Tuesday, April 5, 2011
At Mama Henley's house, we love to take our children out to eat. We don't do it as often as I would like, but whenever we do visit local restaurants, we try to arrive prepared. The best thing you can do for your children in ANY situation is to explain what they should expect. Our conversations are similar to this:
Mama Henley: "Children, we are going to visit a restaurant tonight for dinner. This is a big treat as Daddy is going to treat us and Mama Henley will not have to cook. It is very expensive to go out to eat, so you need to be careful when you order so that you will eat every bite. In fact, you may want to split a meal with your brother or sister.
We are going to walk in the restaurant and it will probably be fairly quiet. Do you think we should walk in the restaurant and talk loudly?"
Children: "NO!!! We should use our quiet inside voices."
Mama Henley: "That's exactly right. Now a hostess is going to seat us at our table and she will give each of us a menu. What do you tell her when she gives you a menu?"
Children: "We will tell her, 'thank you'."
Mama Henley: "Good!
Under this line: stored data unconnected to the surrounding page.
Relaxed crystal structures

K2O (C2/m), relaxed in r2SCAN:
{"group": "C2/m", "cell": {"a": 7.764, "b": 13.712, "c": 8.808, "beta": 108.42}, "sites": [["O", "4g", 0, 0.3301, 0], ["O", "4h", 0, 0.1713, 0.5], ["O", "4i", 0.4824, 0, 0.4118], ["K", "8j", 0.1356, 0.1815, 0.8646], ["K", "8j", 0.6281, 0.1726, 0.3785], ["K", "4i", 0.3934, 0, 0.1152], ["K", "4i", 0.1416, 0, 0.4098]]}

K2O (I41/amd), relaxed in r2SCAN:
{"group": "I4_1/amd", "origin": 2, "cell": {"a": 5.128, "c": 13.354}, "sites": [["K", "8e", 0, 0.25, 0.0723], ["O", "4a", 0, 0.75, 0.125]]}

K2Te (Fddd), relaxed in r2SCAN:
{"group": "Fddd", "origin": 1, "cell": {"a": 11.479, "b": 5.842, "c": 13.5}, "sites": [["Te", "8a", 0, 0, 0], ["K", "16e", 0.3223, 0, 0]]}

K2O (Fd-3m), relaxed in r2SCAN:
{"group": "Fd-3m", "origin": 2, "cell": {"a": 11.43}, "sites": [["O", "16c", 0, 0, 0], ["K", "32e", 0.2272, 0.2272, 0.2272]]}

If the server asks you what you would like to drink, you will respond, 'Water please'. I will happily give you something else to drink at home, but unless the child's meal comes with a drink, you will drink water."
Children: "Yes, m'am."
Mama Henley: "You may then read your menu to determine what you would like to eat. They probably have chicken fingers, salad, macaroni and cheese, pasta with red sauce, or a hot dog or hamburger. They may have pizza. How many of you would like chicken fingers? " (I then go through the menu and determine what everyone would like to order. We try to share plates because our 5 usually cannot eat an entire meal by themselves.
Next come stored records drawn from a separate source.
Relaxed structures: WMoN2

In WMoN2, every Mo atom was replaced by Ti, V or Cr. Each began in the structure of WMoN2, and the atoms and the lattice relaxed within its symmetry.

WTiN2 (P3m1), relaxed in PBE (VASP):
{"group": "P3m1", "cell": {"a": 2.872, "c": 11.253}, "sites": [["N", "1b", "1/3", "2/3", 0.1327], ["N", "1b", "1/3", "2/3", 0.3756], ["N", "1c", "2/3", "1/3", 0.6227], ["N", "1c", "2/3", "1/3", 0.8706], ["Ti", "1a", 0, 0, 0.505], ["Ti", "1a", 0, 0, 0.7446], ["W", "1a", 0, 0, 0.2544], ["W", "1a", 0, 0, 0.9944]]}

WCrN2 (P3m1), relaxed in PBE (VASP) (doubtful):
{"group": "P3m1", "cell": {"a": 2.8, "c": 10.953}, "sites": [["Cr", "1a", 0, 0, 0.5109], ["Cr", "1a", 0, 0, 0.7392], ["N", "1b", "1/3", "2/3", 0.1331], ["N", "1b", "1/3", "2/3", 0.3858], ["N", "1c", "2/3", "1/3", 0.6227], ["N", "1c", "2/3", "1/3", 0.8573], ["W", "1a", 0, 0, 0.2607], ["W", "1a", 0, 0, 0.9902]]}

WTiN2 (P3m1), held on the lattice of WMoN2, relaxed in PBE (VASP):
{"group": "P3m1", "cell": {"a": 2.861, "c": 11.521}, "sites": [["N", "1b", "1/3", "2/3", 0.1345], ["N", "1b", "1/3", "2/3", 0.3737], ["N", "1c", "2/3", "1/3", 0.6228], ["N", "1c", "2/3", "1/3", 0.8715], ["Ti", "1a", 0, 0, 0.5052], ["Ti", "1a", 0, 0, 0.7442], ["W", "1a", 0, 0, 0.2543], ["W", "1a", 0, 0, 0.9938]]}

Mama Henley: "Once you have ordered, you may sit quietly while we wait for our food to be served. Remember to keep your napkin and hands in your lap. When you eat, use one hand to hold your fork and be sure to chew with your mouth closed. When I was a child, we were told to thank the server up to three times throughout the meal. You do not have to thank your server every time he brings you something, but you should smile politely."
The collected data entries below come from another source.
Relaxed structures: CuInSe2

In CuInSe2, one In atom in 8 was replaced by Ti, Ga or Ge. All runs used one cell of 32 atoms, in which the atoms and the lattice relaxed.

Ti substituting for In in CuInSe2 (I-42d), 1 in 8, spin-polarized, relaxed in PBEsol (GPAW):
{"group": "I-4", "cell": {"a": 8.131, "c": 23.113}, "sites": [["Cu", "4e", 0, 0, 0.2485], ["Cu", "4f", 0, 0.5, 0.0009], ["Cu", "8g", 0.2455, 0.7538, 0.3762], ["In", "2a", 0, 0, 0], ["In", "2c", 0, 0.5, 0.25], ["In", "2d", 0, 0.5, 0.75], ["In", "8g", 0.2489, 0.2507, 0.3757], ["Se", "8g", 0.0146, 0.7469, 0.4412], ["Se", "8g", 0.015, 0.2322, 0.6879], ["Se", "8g", 0.0172, 0.7332, 0.9378], ["Se", "8g", 0.0193, 0.2356, 0.1862], ["Ti", "2b", 0, 0, 0.5]]}

Ge substituting for In in CuInSe2 (I-42d), 1 in 8, relaxed in PBEsol (GPAW):
{"group": "I-4", "cell": {"a": 8.153, "c": 23.118}, "sites": [["Cu", "4e", 0, 0, 0.249], ["Cu", "4f", 0, 0.5, 0.5004], ["Cu", "8g", 0.2446, 0.7524, 0.3761], ["Ge", "2b", 0, 0, 0.5], ["In", "2a", 0, 0, 0], ["In", "2c", 0, 0.5, 0.25], ["In", "2d", 0, 0.5, 0.75], ["In", "8g", 0.2491, 0.2508, 0.3752], ["Se", "8g", 0.0146, 0.7356, 0.4397], ["Se", "8g", 0.0153, 0.2328, 0.6876], ["Se", "8g", 0.0166, 0.7347, 0.9371], ["Se", "8g", 0.0183, 0.2349, 0.1869]]}

Relaxed structures: BaTiO3

In BaTiO3, a fraction x of the Ti atoms was replaced by Sn. Every composition used one cell of 20 atoms with 4 of these sites, and the atoms and the lattice relaxed.

Ba4Ti3SnO12 (R3m), relaxed in PBE (VASP):
{"group": "R3m", "cell": {"a": 11.585, "c": 7.119}, "sites": [["Ba", "3a", 0, 0, 0.9982], ["Ba", "9b", 0.1671, 0.3341, 0.3343], ["O", "9b", 0.0864, 0.1728, 0.6602], ["O", "9b", 0.1701, 0.0851, 0.3176], ["O", "18c", 0.0056, 0.2526, 0.9854], ["Sn", "3a", 0, 0, 0.4935], ["Ti", "9b", 0.009, 0.5045, 0.5147]]}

I let the children know behavioral expectations in advance. I also inform them if they are allowed to have dessert. We rarely have dessert unless it is included. In fact, I rarely serve dessert at home.
Our dinners are usually better if I have clearly outlined my expectations. When children understand that eating out is special, they are more likely to respect it and behave accordingly:).
I also try to bring crayons and paper into a restaurant. We have bought Doodle Menus and I keep a case of markers, crayons, and colored pencils in my car. What do you do when you take your children out to eat?